Not quite correct!
I have a description of naming conventions here, along with some
fine coder art example images:
https://github.com/openexr/openexr-images/tree/master/Beachball
Specifically:
- Do not assume layers/views are encoded in the 'name'
attribute. It is arbitrary, and there is no convention how
things are encoded in it. It only exists to support
'position-independent' access to parts in tools such as
exrmultipart
- If there is no multiView or view attribute, the file is not
stereo, regardless of what other attributes may contain the
words "left" or "right" (or what the writer actually intended!)
- If there is more than one part, the multiView strategy should
not be used. Instead all the channels in a given part are for
the same view
- Layer names are encoded in channel names, but
multipart files do not store view name in channels
I guess you want "original" in your example to be the RGB that gets
read by default, so there should be no layer name in those channels
and you get this.
part 0: name: original/l, view: left
channels: R,G,B
part 1: name: original/r, view: right
channels: R,G,B
part 2: name: processed/l, view: left
channels: processed.R, processed.G, processed.B
part 3: name: processed/r, view: right
channels: processed.R, processed.G, processed.B
We are missing a RgbaInputPart class from the API, so you will
likely have to use the General Interface for Reading images, as
described in the docs.
(You could also check out the implementation of
RgbaInputFile::setFrameBuffer in ImfRgbaFile.cpp - you only need
another four lines to read the channels you want compared to the
Rgba interface)
Another 'gotcha' is that the channels of a single layer in a single
view may be spread across different parts. This is why the layer
names have to go in the channel names, rather than using some other
part-specific attribute such as name. The Beachball sequence stores
RGBA in one part and Z in another, even though they are the same
'layer' as EXR defines it. This is because (presumably) you don't
always want to see the Z channel so there's no sense in slowing down
RGBA read performance by including it in the same part. You could
also use a different compression scheme for Z
Cheers,
Peter
On 18/06/14 10:00, Gonzalo Garramuno
wrote:
On 18/06/14 06:04, Paul Miller wrote:
On
6/17/2014 12:55 PM, Gonzalo Garramuno wrote:
On 17/06/14 13:56, Paul Miller wrote:
I'm adapting some code (which
previously used RgbaInputFile) to
support MultiPartInputFiles and InputPart objects.

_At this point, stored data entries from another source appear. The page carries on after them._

formula & space group & case & theory & energy of formation [eV] \\
\hline
cubic ZnTa & Fd$\bar{3}$m, No. 227 & neutral Ta vacancy, tantalum chemical potential at its upper limit & ML-DFT (r2SCAN) & 2.15 \\
orthorhombic Pt$_3$Ca$_2$S$_8$ & Pbam, No. 55 & neutral S vacancy, sulfur chemical potential at its upper limit & ML-DFT (r2SCAN) & 1.70 \\
hexagonal Sn$_3$Zr$_5$ & P6$_3$/mcm, No. 193 & neutral Zr vacancy, zirconium chemical potential at its upper limit & ML-DFT (r2SCAN) & 2.11 \\
TbIrAu & P-62m & neutral Au vacancy, Au-rich & ML-DFT (r2SCAN) & 1.40 \\
monoclinic Si$_3$Ge$_2$As$_2$S$_4$O$_{21}$ & P2$_1$/c, No. 14 & neutral S vacancy, sulfur chemical potential at its upper limit & ML-DFT (r2SCAN) & 6.62 \\
orthorhombic Cd$_3$BeSe$_4$ & Pmn2$_1$, No. 31 & neutral Se vacancy, selenium chemical potential at its upper limit & ML-r2SCAN+rVV10 & 2.79 \\
monoclinic Sn$_2$Au$_6$Ge & C2/m, No. 12 & neutral Au vacancy, gold chemical potential at its upper limit & ML-DFT (r2SCAN) & 0.27 \\
monoclinic Ti$_6$Sr$_2$O$_{13}$ & C2/m, No. 12 & neutral O vacancy, oxygen chemical potential at its upper limit & ML-r2SCAN+U & 5.82 \\
monoclinic CoMn$_4$Ba$_2$Sb$_6$O$_{22}$ & Cc, No. 9 & neutral Sb vacancy, antimony chemical potential at its upper limit & ML-r2SCAN+U & 5.12 \\
tetragonal CaCd$_4$Te$_5$ & I$\bar{4}$, No. 82 & neutral Te vacancy, tellurium chemical potential at its upper limit & ML-r2SCAN+rVV10 & 2.77 \\
Hf2MnB2 & P4/mnc & neutral Hf vacancy, Hf-rich & ML-DFT (r2SCAN) & 4.88 \\
tetragonal Au$_4$TiY & P4/mmm, No. 123 & neutral Au vacancy, gold chemical potential at its upper limit & ML-DFT (r2SCAN) & 1.35 \\
triclinic Ni$_2$Be$_5$Mg$_3$F$_{20}$ & P$\bar{1}$, No. 2 & neutral Be vacancy, beryllium chemical potential at its upper limit & ML-DFT (r2SCAN) & 10.67 \\
CuIn2S4 & I-4 & neutral In vacancy, In-rich & ML-DFT (r2SCAN) & 3.69 \\
tetragonal CoFe$_3$Y$_2$Si$_4$ & P4/nmm, No. 129 & neutral Y vacancy, yttrium chemical potential at its upper limit & ML-DFT (r2SCAN) & 4.66 \\
orthorhombic ordered Mg$_{0.25}$Zn$_{0.75}$O & Cmcm, No. 63 & neutral O vacancy, oxygen chemical potential at its upper limit & ML-DFT (r2SCAN) & 4.41 \\
orthorhombic Sn$_2$Sc$_5$Ge & Pbam, No. 55 & neutral Sn vacancy, tin chemical potential at its upper limit & ML-DFT (r2SCAN) & 3.34 \\
orthorhombic Ag$_3$Pt$_5$ & Amm2, No. 38 & neutral Pt vacancy, platinum chemical potential at its upper limit & ML-DFT (r2SCAN) & 0.51 \\
tetragonal ordered Bi$_2$Te$_{2.25}$S$_{0.75}$ & P4$_2$/mnm, No. 136 & neutral Bi vacancy, bismuth chemical potential at its upper limit & ML-DFT (r2SCAN) & 1.38 \\
HfNi9Al2 & P4/mmm & neutral Al vacancy, Al-rich & ML-DFT (r2SCAN) & 3.59 \\
orthorhombic Sn$_5$Ru$_8$Cr$_3$ & Cmmm, No. 65 & neutral Ru vacancy, ruthenium chemical potential at its upper limit & ML-DFT (r2SCAN) & 0.46 \\
Ca2TiO4 & I4/mmm & neutral O vacancy, O-rich & ML-DFT (r2SCAN) & 5.18 \\
Cs2HgSnSe4 & I-42m & neutral Se vacancy, Se-rich & ML-r2SCAN+rVV10 & 1.63 \\
rhombohedral PtScSe$_2$ & R$\bar{3}$m, No. 166 & neutral Se vacancy, selenium chemical potential at its upper limit & ML-DFT (r2SCAN) & 1.91 \\
Ti3GeC2 & P63/mmc & neutral C vacancy, C-rich & ML-DFT (r2SCAN) & 2.72 \\
Ga2SnTe & R3m & neutral Ga vacancy, Ga-rich & ML-r2SCAN+rVV10 & 1.22 \\
tetragonal AlInCdS$_4$ & I$\bar{4}$, No. 82 & neutral S vacancy, sulfur chemical potential at its upper limit & ML-r2SCAN+rVV10 & 2.71 \\
orthorhombic Bi$_2$Sc$_3$Ca$_2$SbO$_{14}$ & Imma, No. 74 & neutral O vacancy, oxygen chemical potential at its upper limit & ML-DFT (r2SCAN) & 1.45 \\
Li5Ti8Be2B20 & P21/m & neutral B vacancy, B-rich & ML-DFT (r2SCAN) & 2.20 \\
InNb3O9 & Pmc21 & neutral O vacancy, O-rich & ML-DFT (r2SCAN) & 3.98 \\
orthorhombic ZnCo$_2$Ge$_2$ & Pmmn, No. 59 & neutral Ge vacancy, germanium chemical potential at its upper limit & ML-DFT (r2SCAN) & 1.56 \\
orthorhombic Sr$_3$As$_4$ & Fdd2, No. 43 & neutral Sr vacancy, strontium chemical potential at its upper limit & ML-r2SCAN+rVV10 & 4.68 \\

But there is no InputPart::setLayerName(). Once I have
identified a
part, how am I supposed to request the "left" or "right"
view for
instance, assuming the part has both left and right channel
descriptors?
Each part has a header with both a view() and a name() call
for that
header. The name tells you what you are dealing with and the
view()
what left or right eye you are dealing with. However note
that
supporting view() is optional (hasView()), so it is a good
idea to check
for "left" or "right" string in the name().
So it appears that parts would be taking the place of the old
"multi-view" system in this case?
Previously, I might see a stereo multi-view file with a "left"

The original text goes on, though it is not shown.